Question

[(sin(x))/(1-cos(x))]+[(sin(x))/(1+cos(x))]=2csc(x)

Answer 1

These just keep getting better and better :D
\[\Large \frac{\sin x}{1-\cos x}+\frac{\sin x}{1+\cos x}=2\csc x\]

Answer 2

yes that is the equation. Please help me.

Answer 3

.
\[ \frac{\sin x}{1-\cos x}+\frac{\sin x}{1+\cos x}=\frac{(\sin x)(1+\cos x)}{(1-\cos x)(1+\cos x)}+\frac{(\sin x)(1-\cos x)}{(1-\cos x)(1+\cos x)}\]

Answer 4

ok.

Answer 5

Well, don't be a stranger ^.^
simplify it...
Distribute what's to be distributed :D

Answer 6

\[\frac{ \sin x+ \cos xsin x }{ (1-\cos x)(1+\cos x) } + \frac{-\sin x+ \cos xsinx }{(1-\cos x)(1+\cos x) }\]

Answer 7

Wrong.

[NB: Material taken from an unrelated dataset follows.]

ωB97M-V the lowest dissociative ionisation here is e⁻ + Mo(MeCp)(CO)2 → Mo(MeCp)(CO)⁺ + CO + 2 e⁻, at 8.16 eV. It's the lowest in the other methods too.", "In ωB97M-V the lowest dissociative attachment here is e⁻ + Mo(MeCp)(CO)2 → Mo(MeCp)(CO)⁻ + CO, at 1.31 eV. It's the lowest in the other methods too."]}, "structures": [{"species": "Mo(MeCp)(CO)2", "spin": "doublet", "⟨S²⟩_in_ωB97M-V": 0.76, "spins_relaxed": ["doublet", "quartet"], "electronic_energies_of_other_low_spins_over_this_one_eV": {"quartet": {"ωB97M-V": 0.18, "PBE0-D3(BJ)": 0.17, "r²SCAN-D4": 0.24, "B2GP-PLYP-D3(BJ)": 0.36}}, "in_ωB97X-D3(BJ)": {"parts": [{"part": "Mo", "count": 1, "Hirshfeld_charge_e": 0.38, "Hirshfeld_spin": 0.72}, {"part": "MeCp", "count": 1, "distances_Å": {"Mo–C": [2.241, 2.291, 2.306, 2.352, 2.361]}, "Hirshfeld_charge_e": -0.05, "Hirshfeld_spin": 0.09}, {"part": "CO", "count": 2, "distances_Å": {"Mo–C": 1.963}, "Hirshfeld_charge_e": -0.16, "Hirshfeld_spin": 0.09}], "angles_degrees": {"C–Mo–C": [82], "C–Mo–MeCp": [121, 122]}, "zero_point_energy_eV": 3.526, "atoms_Å": "Mo 0.000 0.000 0.000; C 1.638 1.068 -1.095; C 1.827 1.375 0.294; C 1.792 2.747 0.905; C 2.150 0.160 0.960; C 2.176 -0.894 -0.004; C 1.874 -0.337 -1.274; H 1.446 1.795 -1.882; H 1.495 2.705 1.963; H 1.082 3.398 0.376; H 2.790 3.213 0.848; H 2.359 0.061 2.026; H 2.403 -1.941 0.199; H 1.844 -0.875 -2.221; C -1.200 -0.176 -1.544; O -1.840 -0.210 -2.504; C -1.207 1.494 0.401; O -1.840 2.445 0.577"}}, {"species": "Mo(MeCp)(CO)2⁺", "spin": "triplet", "⟨S²⟩_in_ωB97M-V": 2.01, "spins_relaxed": ["singlet", "triplet", "quintet"], "electronic_energies_of_other_low_spins_over_this_one_eV": {"singlet": {"ωB97M-V": 0.03, "PBE0-D3(BJ)": 0.04, "r²SCAN-D4": 0.04, "B2GP-PLYP-D3(BJ)": 0.0, "note": "This is a mixture of spins (⟨S²⟩ is 0.17 in ωB97M-V), so the pure singlet's gap may differ much."}}, "starts_relaxed": {"by the learned potential": 66, "by DFT": 7}, "in_ωB97X-D3(BJ)": {"parts": [{"part": "Mo", "count": 1, "Hirshfeld_charge_e": 0.57, "Hirshfeld_spin": 1.58}, {"part": "MeCp", "count": 1, "distances_Å": {"Mo–C": [2.207, 2.266, 2.308, 2.314, 2.331]}, "Hirshfeld_charge_e": 0.3, "Hirshfeld_spin": 0.15}, {"part": "CO", "count": 2, "distances_Å": {"Mo–C": 2.058}, "Hirshfeld_charge_e": 0.07, "Hirshfeld_spin": 0.13}], "angles_degrees": {"C–Mo–C": [91], "C–Mo–MeCp": [116]}, "zero_point_energy_eV": 3.526, "atoms_Å": "Mo 0.000 0.000 0.000; C 1.553 1.121 -1.097; C 1.793 1.423 0.293; C 1.792 2.787 0.916; C 2.128 0.199 0.929; C 2.155 -0.842 -0.055; C 1.827 -0.279 -1.311; H 1.329 1.856 -1.871; H 1.504 2.751 1.975; H 1.124 3.478 0.383; H 2.812 3.201 0.856; H 2.346 0.079 1.992; H 2.385 -1.893 0.134; H 1.806 -0.802 -2.268; C -1.106 -0.293 -1.711; O -1.606 -0.415 -2.720; C -1.146 1.629 0.525; O -1.667 2.601 0.786"}}, {"species": "Mo(MeCp)(CO)2⁻", "spin": "singlet", "spins_relaxed": ["singlet", "triplet", "quintet"], "electronic_energies_of_other_low_spins_over_this_one_eV": {"triplet": {"ωB97M-V": 0.21, "PBE0-D3(BJ)": 0.17, "r²SCAN-D4": 0.14, "B2GP-PLYP-D3(BJ)": 0.43}}, "starts_relaxed": {"by the learned potential": 48, "by DFT": 7}, "in_ωB97X-D3(BJ)": {"parts": [{"part": "Mo", "count": 1, "Hirshfeld_charge_e": 0.26}, {"part": "MeCp", "count": 1, "distances_Å": {"Mo–C": [2.276, 2.282, 2.412, 2.417, 2.46]}, "Hirshfeld_charge_e": -0.44}, {"part": "CO", "count": 2, "distances_Å": {"Mo–C": 1.909}, "Hirshfeld_charge_e": -0.41}], "angles_degrees": {"C–Mo–C": [88], "C–Mo–MeCp": [122, 123]}, "zero_point_energy_eV": 3.534, "atoms_Å": "Mo 0.000 0.000 0.000; C 1.697 0.726 -1.333; C 1.923 1.228 -0.011; C 1.989 2.676 0.390; C 2.265 0.104 0.823; C 2.217 -1.068 0.015; C 1.900 -0.700 -1.321; H 1.488 1.335 -2.213; H 1.635 2.815 1.423; H 1.341 3.283 -0.260; H 3.021 3.068 0.320; H 2.526 0.150 1.881; H 2.391 -2.088 0.366; H 1.818 -1.372 -2.175; C -1.302 0.336 -1.355; O -2.008 0.634 -2.257; C -0.877 1.300 1.084; O -1.309 2.204 1.715"}}], "notes_on_the_results": {"doubts": ["ωB97M-V lies 0.33 eV outside the other functionals' range for e⁻ + Mo(MeCp)(CO)2 → Mo(CO)2⁺ + MeCp⁻ + e⁻, so the main value is unsure. In smaller compounds of transition metals where it did so, CCSD(T) usually lay towards the others.", "The singlet of Mo(MeCp)(CO)2⁺ lies too close to its triplet to be sure of its spin.", "The singlet of Mo(CO)2 lies too close to its triplet to be sure of its spin.", "The methods disagree on the spin of MeCp⁺: the singlet is lower in ωB97M-V, by up to 0.04 eV. The relaxed MeCp⁺ is taken as the triplet in every method.", "The sextet of Mo(MeCp)(CO) lies too close to its doublet to be sure of its spin.", "In the reference determinant of B2GP-PLYP-D3(BJ), Mo(MeCp)(CO) is a mixture of spins (⟨S²⟩ is 0.92, against 0.75 for a pure doublet), which makes B2GP-PLYP-D3(BJ) less sure.", "The methods disagree on the spin of Mo(MeCp)(CO)⁻: the quintet is lower in ωB97M-V, by up to 0.09 eV. The relaxed Mo(MeCp)(CO)⁻ is taken as the triplet in every method.", "The methods disagree on the spin of Mo(MeCp)(CO)⁻: the singlet is lower in B2GP-PLYP-D3(BJ), by up to 0.07 eV. The relaxed Mo(MeCp)(CO)⁻ is taken as the triplet in every method.", "In the reference determinant of B2GP-PLYP-D3(BJ), Mo(MeCp)(CO)⁻ is a mixture of spins (⟨S²⟩ is 2.29, against 2.00 for a pure triplet), which makes B2GP-PLYP-D3(BJ) less sure.", "In B2GP-PLYP-D3(BJ), Mo(MeCp)(CO)⁻ slid away from the electronic state that it started in.", "In ωB97M-V, Mo(MeCp)(CO)2⁺ at the neutral's structure is a mixture of spins (⟨S²⟩ is 0.49, against 0.00 for a pure singlet), and no energy is corrected for that.", "In the reference determinant of B2GP-PLYP-D3(BJ), Mo(MeCp)(CO)2 at the anion's structure is a mixture of spins (⟨S²⟩ is 0.92, against 0.75 for a pure doublet), which makes B2GP-PLYP-D3(BJ) less sure."]}, "run_times": ["ωB97X-D3(BJ) relaxations of a neutral species, with its vibrations, and its single points in four functionals and with spin–orbit coupling, and its ions at that structure, its Hartree–Fock orbitals and its dipole in small fields, in PySCF (18 atoms): 2,092 s on 16 vCPUs (AMD EPYC).", "search over the ions' shapes, conformers and spins, with the learned potential OrbMol-v2, 4 runs (5 to 18 atoms): 36 to 223 s each on 4 vCPUs (AMD EPYC).", "ωB97X-D3(BJ) relaxations of a cation, with its vibrations, and its single points in four functionals and with spin–orbit coupling, in PySCF (18 atoms): 2,235 s on 16 vCPUs (AMD EPYC).", "ωB97X-D3(BJ) relaxations of an anion, with its vibrations, and its single points in four functionals and with spin–orbit coupling, in PySCF (18 atoms): 2,751 s on 16 vCPUs (AMD EPYC).", "ωB97X-D3(BJ) relaxations of a neutral species, with its vibrations, and its single points in four functionals and with spin–orbit coupling, and its ions at that structure, its Hartree–Fock orbitals and its dipole in small fields, in PySCF, 3 runs (2 to 13 atoms): 21 to 993 s each on 4 vCPUs (AMD EPYC).", "ωB97X-D3(BJ) relaxations of a cation, with its vibrations, and its single points in four functionals and with spin–orbit coupling, in PySCF, 3 runs (2 to 13 atoms): 26 to 867 s each on 4 vCPUs (AMD EPYC, Intel Xeon).", "ωB97X-D3(BJ) relaxations of an anion, with its vibrations, and its single points in four functionals and with spin–orbit coupling, in PySCF, 2 runs (5 to 13 atoms): 534 to 1,333 s each on 4 vCPUs (AMD EPYC).", "search over shapes, conformers and spins, with the learned potential OrbMol-v2 (16 atoms): 156 s on 4 vCPUs (AMD EPYC).", "ωB97X-D3(BJ) relaxations of a neutral species, with its vibrations, and its single points in four functionals and with spin–orbit coupling, and its ions at that structure, its Hartree–Fock orbitals and its dipole in small fields, in PySCF (16 atoms): 4,225 s on 8 vCPUs (AMD EPYC).", "ωB97X-D3(BJ) relaxations of a cation, with its vibrations, and its single points in four functionals and with spin–orbit coupling, in PySCF (16 atoms): 1,673 s on 8 vCPUs (AMD EPYC).", "ωB97X-D3(BJ) relaxations of an anion, with its vibrations, and its single points in four functionals and with spin–orbit coupling, in PySCF (16 atoms): 4,242 s on 8 vCPUs (Intel Xeon).", "ωB97X-D3(BJ) relaxations of an anion, in PySCF (2 atoms): 14 s on 4 vCPUs (AMD EPYC)."]}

The second fraction, why is the sin x negative? :/

Answer 8

ohhhh so the second one looks like:

\[\frac{ sinx -cosxsinx }{ (1-\cos x)(1+\cos x) }\]

Answer 9

bbfoster123, keep in mind that (a-b)(1+b) = a^2-b^2
and that 1-cos^2 = sin^2

Answer 10

So...
\[\frac{ \sin x+ \cos x\sin x }{ (1-\cos x)(1+\cos x) } + \frac{\sin x- \cos x\sin x }{(1-\cos x)(1+\cos x) }\]
They now have the same denominator, you can simply combine the numerators :)
Do this now :D

Answer 11

thanks @jdoe0001

@PeterPan the equation would now be:

\[\frac{ \sin x + cosxsinx +\sin x - cosxsinx }{ (1-\cos x)(1+\cos x) }\]

Answer 12

Yes... now, you can simplify the denominator as @jdoe0001 instructed
(a - b)(a + b) = a² - b²

And you can also simplify the numerator further~ by combining like terms ^.^
Do this now...

Answer 13

so it is:\[\frac{ \sin^2x + \cos^2x \sin^2x }{ \sin^2 x }\]

Answer 14

No... try again :)
We're adding the numerators, not multiplying :P

Answer 15

\[\frac{ 2\sin x }{ \sin^2x }\]

Answer 16

Much better :)
Can anything be cancelled out? ^.^

Answer 17

sin x = 1/csc x

Answer 18

Yeah, sure, but if you have
\[\frac{2a}{a^2}\]doesn't one of the a's cancel out?

Answer 19

yes they do. so it is sin x/ sin^2 x

Answer 20

So...
\[\huge \frac{2\sin x}{\sin^2 x}\]becomes...?

Answer 21

\[\frac{ sinx }{ \sin^2 x }\]

Answer 22

Why'd you remove the 2?

Answer 23

arent we simplifying?

Answer 24

Yes, we are. So how did the 2 disappear?

Answer 25

\[\frac{ 2\sin x }{ \sin x }\]

Answer 26

Now, you forgot that the sin at the bottom was squared.

Answer 27

\[\frac{ 2\sin x }{ \sin ^2 x }\]

Answer 28

Now... cancel out what CAN be cancelled out :)

Answer 29

so its \[\frac{ \sin x }{ \sin x } = \frac{ 1/\csc }{ 1/\csc } \]

Answer 30

then you mutiply and you get 2csc x

Answer 31

If it works for you, then :)

Answer 32

it doesn't work at all.

Answer 33

hello...

Answer 34

Because... as I said, you only have to cancel out. Don't convert it to csc yet.\[\frac{ 2\sin x }{ \sin ^2 x }\]

Answer 35

the cancelling part confuses me.

Answer 36

How would you simplify
\[\large \frac{2a}{a^2}\]?

Answer 37

\[\frac{ 2 }{ a }\]

Answer 38

Well, I don't really see what's so hard about that, so how to simplify
\[\Large \frac{ 2\sin x }{ \sin ^2 x }\]?

Answer 39

\[\frac{ 2 }{ \sin x }\]

Answer 40

See? Simple ^.^
Now what's 1/sin x?

Answer 41

csc

Answer 42

And there you have it :)

Answer 43

Thank You!!!!!!